**Task**
The answer should be an exact repeat of the stretch of material below from the line containing "We ran PBEsol on H4MnO2Cl2" through the line containing "When hcp Li".

**Dataset excerpts**
=======

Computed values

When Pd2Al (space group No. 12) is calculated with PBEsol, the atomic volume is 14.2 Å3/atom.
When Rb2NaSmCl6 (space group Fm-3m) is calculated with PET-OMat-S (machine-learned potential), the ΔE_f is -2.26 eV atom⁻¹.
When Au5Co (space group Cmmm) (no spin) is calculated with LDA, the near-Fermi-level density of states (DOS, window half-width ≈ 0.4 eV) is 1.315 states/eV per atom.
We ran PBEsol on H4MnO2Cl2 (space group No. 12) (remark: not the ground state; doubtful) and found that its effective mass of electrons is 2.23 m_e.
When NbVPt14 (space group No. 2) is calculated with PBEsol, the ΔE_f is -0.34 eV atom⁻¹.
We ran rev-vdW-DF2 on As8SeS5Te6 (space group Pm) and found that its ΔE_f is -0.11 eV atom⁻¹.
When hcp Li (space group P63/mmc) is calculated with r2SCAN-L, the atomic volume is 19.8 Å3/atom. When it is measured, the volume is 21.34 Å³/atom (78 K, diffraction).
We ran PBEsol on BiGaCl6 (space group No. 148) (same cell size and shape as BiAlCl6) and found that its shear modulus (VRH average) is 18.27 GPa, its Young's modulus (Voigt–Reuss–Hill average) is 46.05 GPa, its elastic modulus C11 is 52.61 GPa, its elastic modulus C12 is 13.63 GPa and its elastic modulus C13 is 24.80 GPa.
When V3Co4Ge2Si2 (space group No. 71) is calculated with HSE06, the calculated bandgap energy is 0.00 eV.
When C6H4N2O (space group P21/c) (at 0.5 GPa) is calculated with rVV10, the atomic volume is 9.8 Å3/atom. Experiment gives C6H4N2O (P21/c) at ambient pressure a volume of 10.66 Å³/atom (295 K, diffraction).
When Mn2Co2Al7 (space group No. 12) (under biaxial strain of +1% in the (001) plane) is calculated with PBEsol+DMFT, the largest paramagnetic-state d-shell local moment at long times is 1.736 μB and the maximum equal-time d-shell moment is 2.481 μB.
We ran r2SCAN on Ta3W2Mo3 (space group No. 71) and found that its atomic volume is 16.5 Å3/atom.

=======

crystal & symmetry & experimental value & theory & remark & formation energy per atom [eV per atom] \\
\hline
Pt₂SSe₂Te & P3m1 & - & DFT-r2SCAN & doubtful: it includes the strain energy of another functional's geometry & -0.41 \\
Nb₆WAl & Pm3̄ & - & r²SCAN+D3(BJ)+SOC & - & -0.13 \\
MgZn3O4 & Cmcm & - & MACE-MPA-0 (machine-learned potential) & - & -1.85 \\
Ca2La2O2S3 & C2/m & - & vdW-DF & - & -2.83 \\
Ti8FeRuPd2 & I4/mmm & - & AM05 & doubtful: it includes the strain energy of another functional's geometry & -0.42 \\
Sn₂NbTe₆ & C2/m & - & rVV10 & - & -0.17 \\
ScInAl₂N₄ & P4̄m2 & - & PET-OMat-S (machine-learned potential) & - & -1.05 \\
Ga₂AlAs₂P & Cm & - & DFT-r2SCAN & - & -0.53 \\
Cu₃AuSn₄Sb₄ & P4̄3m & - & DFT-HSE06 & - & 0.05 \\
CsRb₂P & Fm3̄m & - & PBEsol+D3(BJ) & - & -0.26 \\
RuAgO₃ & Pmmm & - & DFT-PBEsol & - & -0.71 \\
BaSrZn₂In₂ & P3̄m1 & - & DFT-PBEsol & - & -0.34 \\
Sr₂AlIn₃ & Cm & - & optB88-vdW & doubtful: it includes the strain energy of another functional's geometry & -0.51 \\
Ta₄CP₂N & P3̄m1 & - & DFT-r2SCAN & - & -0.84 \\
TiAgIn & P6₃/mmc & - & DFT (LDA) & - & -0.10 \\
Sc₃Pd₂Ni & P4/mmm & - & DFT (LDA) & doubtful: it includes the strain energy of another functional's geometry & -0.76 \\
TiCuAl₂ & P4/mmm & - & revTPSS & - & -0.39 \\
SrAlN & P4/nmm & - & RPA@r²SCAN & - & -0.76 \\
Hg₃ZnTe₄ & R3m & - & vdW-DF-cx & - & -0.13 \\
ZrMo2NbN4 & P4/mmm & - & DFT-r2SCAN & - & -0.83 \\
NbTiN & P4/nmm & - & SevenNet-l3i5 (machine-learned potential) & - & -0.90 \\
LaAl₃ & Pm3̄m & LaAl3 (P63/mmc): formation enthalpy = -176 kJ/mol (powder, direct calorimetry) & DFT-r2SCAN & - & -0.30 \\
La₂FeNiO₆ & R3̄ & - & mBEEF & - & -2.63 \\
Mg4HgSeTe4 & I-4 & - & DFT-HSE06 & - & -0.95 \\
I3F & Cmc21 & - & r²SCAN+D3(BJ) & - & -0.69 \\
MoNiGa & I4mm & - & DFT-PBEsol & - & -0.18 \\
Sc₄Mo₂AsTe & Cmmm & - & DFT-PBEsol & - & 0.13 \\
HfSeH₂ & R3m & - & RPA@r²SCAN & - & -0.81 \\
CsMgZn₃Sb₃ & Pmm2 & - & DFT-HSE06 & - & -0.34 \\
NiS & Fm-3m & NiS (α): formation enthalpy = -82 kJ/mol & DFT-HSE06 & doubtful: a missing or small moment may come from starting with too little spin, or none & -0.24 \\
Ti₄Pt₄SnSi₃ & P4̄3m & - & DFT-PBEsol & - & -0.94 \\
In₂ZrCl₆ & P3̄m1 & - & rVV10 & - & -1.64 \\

=======

**Solution**
We ran PBEsol on H4MnO2Cl2 (space group No. 12) (remark: not the ground state; doubtful) and found that its effective mass of electrons is 2.23 m_e.
When NbVPt14 (space group No. 2) is calculated with PBEsol, the ΔE_f is -0.34 eV atom⁻¹.
We ran rev-vdW-DF2 on As8SeS5Te6 (space group Pm) and found that its ΔE_f is -0.11 eV atom⁻¹.
When hcp Li (space group P63/mmc) is calculated with r2SCAN-L, the atomic volume is 19.8 Å3/atom. When it is measured, the volume is 21.34 Å³/atom (78 K, diffraction).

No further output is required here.